Microwave-driven quantum logic in Ca43+ at 288 Gauss

Magnetic field gradients, generated by microwave circuitry in the proximity of trapped ions, can couple the ions internal and motional degrees of freedom to implement two-qubit gates [1,2]. This approach presents many advantages with respect to laser-driven gates: the hardware is cheaper and more readily scalable, phase control is facilitated, and photon scattering errors are eliminated.
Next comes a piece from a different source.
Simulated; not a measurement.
{"formula": "Sc3Hf5P8", "space_group": "R-3m", "property": "relaxed structure and formation energy", "method": {"name": "r²SCAN", "program": "dft", "known_error": "On compounds other than oxides and halides in our tests, it missed measured formation enthalpies by 0.06 eV per atom and volumes by 1.6% on average. Its competing phases and elements may have used any of our builds. Put on one zero, their energies agreed within 0.13 meV per atom in nine of ten, but about one magnetic run in fifty ended in another state."}, "notes": ["A learned potential took the relaxation's first steps, and DFT finished it. No distortion of lower symmetry was looked for, except any that an order of spins or orbitals brings, so the crystal may be unstable against one.", "The values with spin–orbit coupling rest on a further run, with no atom moved. All the others leave it out.", "The hull is built from a list of measured and predicted phases of these elements, in the same method. Most of those were relaxed by a learned potential and then loosely by DFT, which in a few left the potential's cell as it was.", "In our tests the cohesive energies of 22 transition metals missed by 0.4 eV per atom on average, and a compound carries its elements' errors in proportion.", "The states at the Fermi level are averaged over about 0.1 eV.", "A label such as Hf1 counts that element's sites, in the structure's order.", "The formation energy is relative to hcp Sc (ferromagnetic in r²SCAN, unlike the real metal; the moments lower that metal by about 40 meV per Sc atom), hcp Hf and black P (measured enthalpies usually start from red P or else from white P, which lies higher).", "Our list of phases has no other structure of this formula, so none was compared."], "structure": {"cell": {"a": 7.421, "c": 18.223}, "sites": [["Sc", "9d", 0.5, 0, 0.5], ["Hf", "3a", 0, 0, 0], ["Hf", "3b", 0, 0, 0.5], ["Hf", "9e", 0.5, 0, 0], ["P", "6c", 0, 0, 0.2508], ["P", "18h", 0.1662, 0.8338, 0.5838]], "relaxed_in": "r²SCAN", "before_relaxation": {"source": "a calculated one from the Alexandria database", "space_group": "R-3m", "cell": {"a": 7.427, "c": 18.255}, "sites": [["Sc", "9d", 0.5, 0, 0.5], ["Hf", "3a", 0, 0, 0], ["Hf", "3b", 0, 0, 0.5], ["Hf", "9e", 0.5, 0, 0], ["P", "6c", 0, 0, 0.2505], ["P", "18h", 0.1664, 0.8336, 0.5836]]}}, "values": {"formation_energy_eV_per_atom": -1.527, "energy_above_hull_meV_per_atom": 20, "cohesive_energy_eV_per_atom": 5.96, "band_gap_eV": 0.0, "states_at_fermi_level_per_eV_per_atom": 0.36, "unenhanced_sommerfeld_coefficient_mJ_per_K2_per_mol_of_atoms": 0.84, "density_g_per_cm3": 7.31, "volume_Å3_per_atom": 18.11, "magnetic_order": "none", "formation_energy_with_spin_orbit_eV_per_atom": -1.524, "band_gap_with_spin_orbit_eV": 0.0, "states_at_fermi_level_with_spin_orbit_per_eV_per_atom": 0.36, "dimensions_of_bonding": 3, "is_polar": false, "nearest_neighbours_Å": {"Hf–P": 2.62, "Sc–P": 2.63}, "neighbours": {"Sc": "6 P at 2.63 Å, 4 Sc at 3.71 Å and 8 Hf (2 at 3.71 and 6 at 3.72 Å) [ScP₆ octahedron]", "Hf1": "6 P at 2.63 Å, 6 Hf at 3.71 Å and 6 Sc at 3.72 Å [HfP₆ octahedron]", "Hf2": "6 P at 2.63 Å, 6 Sc at 3.71 Å and 6 Hf at 3.72 Å [HfP₆ octahedron]", "Hf3": "6 P at 2.62 Å, 8 Hf (6 at 3.71 and 2 at 3.72 Å) and 4 Sc at 3.72 Å [HfP₆ octahedron]", "P1": "3 Hf at 2.62 Å and 3 Sc at 2.63 Å", "P2": "4 Hf (2 at 2.62 and 2 at 2.63 Å) and 2 Sc at 2.63 Å"}, "lowest_mixture_of_other_formulas": [{"formula": "Sc2HfP3", "space_group": "C2/m", "share_of_atoms": 0.562, "formation_energy_eV_per_atom": -1.633, "structure_is_from": "Alexandria"}, {"formula": "HfP", "space_group": "P6_3/mmc", "share_of_atoms": 0.438, "formation_energy_eV_per_atom": -1.437, "structure_is_from": "the Materials Project"}], "energy_above_that_mixture_meV_per_atom": 20}, "notes_on_the_results": {"notes": ["Through its 6 P, Sc shares edges with 4 Sc and 8 Hf, and corners with 6 Hf. Through their 6 P, Hf1 and Hf2 each share edges with 6 Sc and 6 Hf, and corners with 6 Hf (Hf–P–Hf 180°). Through its 6 P, Hf3 shares edges with 4 Sc and 8 Hf, and corners with 6 Sc.", "No lower state came from starting with parallel or opposed spins."]}, "run_times": {"relaxation_and_ground_state": ["The learned potential PET-MAD, first guess at the structure, which DFT may not use (16 atoms): 13 s on 4 vCPUs (AMD EPYC).", "r²SCAN single point, 8 runs (16 atoms): from 12 s (5×5×5 k-mesh, light settings) to 27 s (5×5×5 k-mesh, spin-polarised, light settings) on 4 vCPUs (AMD EPYC), summing to 2.9 min.", "r²SCAN single point, 4 runs (16 atoms): from 12 s (7×7×7 k-mesh) to 14 s (5×5×5 k-mesh, spin-polarised, light settings) on 16 vCPUs (AMD EPYC), summing to 50 s.", "r²SCAN relaxation (16 atoms, 5×5×5 k-mesh, 4 steps): 8 s on 16 vCPUs (AMD EPYC).", "r²SCAN single point with band energies (16 atoms, 196 k-points, bands at 101 k-points): 18 s on 16 vCPUs (AMD EPYC).", "r²SCAN single point with density of states (16 atoms, 4×4×4 k-mesh, 8×8×8 k-mesh for the density of states): 11 s on 16 vCPUs (AMD EPYC).", "r²SCAN+SOC single point with density of states (16 atoms, 4×4×4 k-mesh, 8×8×8 k-mesh for the density of states): 37 s on 16 vCPUs (AMD EPYC).", "Together these used 45 vCPU-minutes."]}}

In the past, we have demonstrated gate fidelities of 99.7% [3], approaching the state of the art for laser-based gates. Critically, this number is above the minimum threshold of 99% required for implementing quantum error correction. But the drawback of microwave-driven quantum logic is that gate durations are more than an order of magnitude longer than their laser-driven counter-parts.
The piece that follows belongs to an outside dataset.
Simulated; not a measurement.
{"formula": "CaRh3", "space_group": "C2/m", "property": "optical response and colour of a metal", "method": {"name": "r²SCAN", "program": "dft", "known_error": "In our tests on 21 metals, its reflectance near 633 nm missed the measured one by 4 percentage points in the median, but by 19 to 28 in copper, TiN and AuAl₂, and in an earlier test by 38 in VN."}, "notes": ["The spectrum is that of independent particles, without local fields or spin–orbit coupling. The free electrons' damping isn't calculated, but taken as 0.1 eV. The transitions between bands are smeared by 0.1 eV, and their lifetimes, which would smooth peaks and dips, are left out.", "A reflectance is a flat surface's at normal incidence, and the colour is that of its mirror reflection in daylight. They and ε are means over polarisations. The film is free-standing and has that mean ε, and the sunlight is AM1.5G. The sphere is far smaller than the wavelength, and a value for a range is a mean over photon energy.", "The lowest plasmon is taken as the first energy at which ε₁ rises through zero with an ε₂ under 2, or under 5 if that zero is sharp. The strongest peak of energy loss can lie far higher. Over 8 eV ε₁ often grazes zero, so the plasmon can be many eV wide, and another zero could have counted. Its energy hasn't been tested against measurement."], "structure": {"cell": {"a": 9.082, "b": 5.273, "c": 9.164, "beta": 109.79}, "sites": [["Ca", "2a", 0, 0, 0], ["Ca", "4i", 0.14, 0, 0.419], ["Rh", "2d", 0, 0.5, 0.5], ["Rh", "4i", 0.3429, 0, 0.9986], ["Rh", "4i", 0.4148, 0, 0.7486], ["Rh", "8j", 0.1681, 0.2521, 0.7593]], "relaxed_in": "r²SCAN", "starting_structure": "a calculated one from the Alexandria database"}, "values": {"unscreened_plasma_energy_of_free_electrons_eV": 3.18, "least_unscreened_plasma_energy_over_polarisations_eV": 2.16, "polarisation_of_plasmon_and_onset": "in the direction in which the crystal conducts best", "lowest_plasmon_eV": 9.85, "interband_onset_eV": null, "reflectance_percent": {"450 nm": 63, "550 nm": 67, "633 nm": 69, "650 nm": 69}, "permittivity_at_633_nm": {"ε1": -14, "ε2": 26}, "interband_ε2": {"0.5 eV": 147, "0.75 eV": 74, "1 eV": 54, "1.25 eV": 46, "1.5 eV": 37, "2 eV": 25, "3 eV": 12, "5 eV": 5.7}, "plasmonic_quality_−ε1/ε2_at_633_nm": 0.55, "colour_CIELAB": {"L*": 86, "a*": -1, "b*": 4, "C*": 4}, "sunlight_absorbed_by_an_opaque_piece_percent": 30, "daylight_through_a_10_nm_film_percent": 18, "width_of_hyperbolic_range_eV": 0.0, "absorption_of_a_small_sphere_in_water_um2_per_um3": {"400 to 700 nm": 14, "700 to 1350 nm": 3.3}, "mean_interband_ε2_from_800_to_2500_nm": 64}, "ground_state": {"method": "r²SCAN", "program": "dft", "energy_above_hull_meV_per_atom": 51, "magnetic_order": "none"}, "notes_on_the_results": {"notes": ["The free electrons' plasma energy is 3.18 eV (3.6 at 3° from a, 3.5 along b and 2.2 nearly perpendicular to the ab plane). The plasmon is given for light polarised in the direction in which the crystal conducts best. With the transitions between bands, the lowest plasmon lies at 9.85 eV, where that polarisation's ε₁ rises through zero and ε₂, with the free electrons' part, is 0.88.", "For light polarised in the direction in which the crystal conducts best, the ε₂ of the transitions between bands is already over 1 at 0.3 eV, the lowest energy that is looked at, so no onset is given. A clear window, in which it stays under 1 just above the plasmon, is looked for only where the plasmon lies under 5 eV.", "At 633 nm, depending on the polarisation, the reflectance runs from 68 to 71%, a contrast of 3 points.", "The absorption of a small sphere of it in water has no strong, clear peak between 0.5 and 5 eV, but rises to 94 μm² per μm³ by 5 eV. The sphere's plasmon needs ε₁ near −3.5 and a small ε₂."]}, "run_times": {"this_property": ["r²SCAN single point with independent-particle optics (12 atoms, 288 k-points, 144-point k-mesh for the optics, 216 bands, k·p interpolation between the k-points): 68 s on 16 vCPUs (AMD EPYC)."]}}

Here, we present a detailed characterization of quantum logic operations in our next-generation experiment, designed to improve on gate fidelity and speed. These gains are enabled by a novel ion trap design and qubit. Our surface trap features a simple single-electrode microwave geometry which passively minimizes the field amplitude whilst producing a large gradient. Operating Ca43+ at 288 Gauss detunes transitions to "spectator" states, whilst offering a π-clock transition which is more responsive to microwave fields. Finally, by cooling the trap to cryogenic temperatures, we are able to reduce anomalous heating of the ions motion, allowing a reduced distance between the microwave electrode and the ions and hence a more effective delivery of microwaves.

 

References:

[1] C. Ospelkaus et al., Phys. Rev. Lett. 101, 090502 (2008)

[2] C. Ospelkaus et al., Nature 476, 181 (2011)

[3] T. P. Harty et al., Phys. Rev. Lett. 117, 140501 (2016)